REUBEN Paul may be only 11 years old, but his technological prowess has wowed industry experts at a technology conference in the Netherlands.
The grade six student shocked an audience of security experts when he casually hacked into their Bluetooth devices to “weaponise” his robotic teddy bear.
His electronic bear, named Bob, is connected to the cloud via Wi-Fi and Bluetooth, and can send and receive messages.
The youngster used a small credit card-sized computer known as a “Raspberry Pi” to scan the hall for Bluetooth devices and download dozens of phone numbers.
Then, using one of the numbers, he hacked into his bear using the Python coding language and turned on Bob’s lights and recorded audio from the crowd.
“IOT (Internet of Things) home appliances, things that can be used in our everyday lives, our cars, lights refrigerators, everything like this that is connected can be used and weaponised to spy on us or harm us,” he later explained to AFP.
His father, Mano Paul, told the agency he has always been surprised by his son’s ability, and said he became concerned when Reuben easily hacked a toy car.
“It means that my kids are playing with timebombs, that over time somebody who is bad or malicious can exploit.”

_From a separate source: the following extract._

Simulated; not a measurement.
{"formula": "MgSiP2", "space_group": "I-42d", "property": "vacancy", "of": {"defect": "P vacancy", "charge": 0}, "method": {"name": "r²SCAN supercell, relaxed in a fixed cell", "program": "dft", "known_error": "In 25 pure metals the vacancy's energy was 0.3 eV from the measured one on average and up to 1.1 eV off, and five vacancies other than O's in compounds with a gap were 0.2 to 1.1 eV too low; no alloy or metallic compound was checked, and of magnetic compounds only two oxides, whose O vacancies were 0.3 and 0.9 eV too high."}, "notes": ["It is in a supercell of 64 atoms that repeats every 11.4 Å.", "In the compound the chemical potential of P is at most its element's, and wherever it is lower, the vacancy costs less by as much.", "Only the neutral defect was calculated, though in a crystal with a gap a charged one may cost less.", "The remaining notes are on the crystal's structure and ground state.", "The gap in r²SCAN is typically 20 to 30% too narrow, by our tests."], "structure": {"cell": {"a": 5.721, "c": 10.195}, "sites": [["Mg", "4a", 0, 0, 0], ["Si", "4b", 0, 0, 0.5], ["P", "8d", 0.2927, 0.25, 0.125]], "relaxed_in": "r²SCAN", "starting_structure": "a calculated one from the Open Quantum Materials Database"}, "values": {"formation_energy_with_its_atom_put_in_its_element_eV": 3.29, "the_same_with_no_atom_moved_eV": 3.55, "element_as": "black P (space group Cmce; measured enthalpies start from red P or else from white P, which lies higher)", "change_of_net_moment_muB": 1.0}, "ground_state": {"method": "r²SCAN", "program": "dft", "energy_above_hull_meV_per_atom": 0, "magnetic_order": "none"}, "notes_on_the_results": {"notes": ["Relaxing moves the nearest atoms: 2 Si by 0.10 Å inwards on average; 2 Mg by 0.23 Å inwards on average. The distances that shorten by 0.4 Å or more, to under 3.6 Å, are 2 Mg–Si from 3.83 to 3.42 Å.", "The crystal's gap in r²SCAN is 1.62 eV, and the vacancy leaves 1.0 electrons in it, about 0.7 eV above the valence band. Its empty levels lie down to about 0.3 eV under the conduction band.", "A learned potential (PET-OMat) gave DFT its first guess, and found no other low minimum by pushing the atoms around this vacancy."]}, "run_times": {"this_property": ["The learned potential PET-OMat, relaxations of a supercell with a vacancy (63 atoms, 1 defect position): 52 s on 16 vCPUs (AMD EPYC).", "r²SCAN relaxation in a fixed cell, 3 runs (9 k-points): from 1.7 min (63 atoms, 5 steps) to 4.7 min (63 atoms, spin-polarised, 3 steps) on 16 vCPUs (AMD EPYC), summing to 8.6 min.", "r²SCAN single point, 4 runs (63 atoms, spin-polarised): from 37 s (9 k-points) to 2.5 min (16 k-points) on 16 vCPUs, summing to 7.0 min.", "r²SCAN single point, 2 runs (8 atoms): 4 s (128 k-points) and 5 s (72 k-points) on 4 vCPUs (AMD EPYC).", "Together these used 4.4 vCPU-hours.", "Its runs, timed or not, include those on the perfect crystal, but not any shared ones behind its element's energy."]}}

Electronic toys can be used to steal private information such as passwords, use GPS to pinpoint a person’s location, or spy on children by recording audio and video.
Reuben later tweeted: “It was fun but I hope people did not miss the message – secure IoT before the Internet of Toys becomes and Internet of Threats”.
If the experts in the room are anything go by, he’s got a bright future ahead.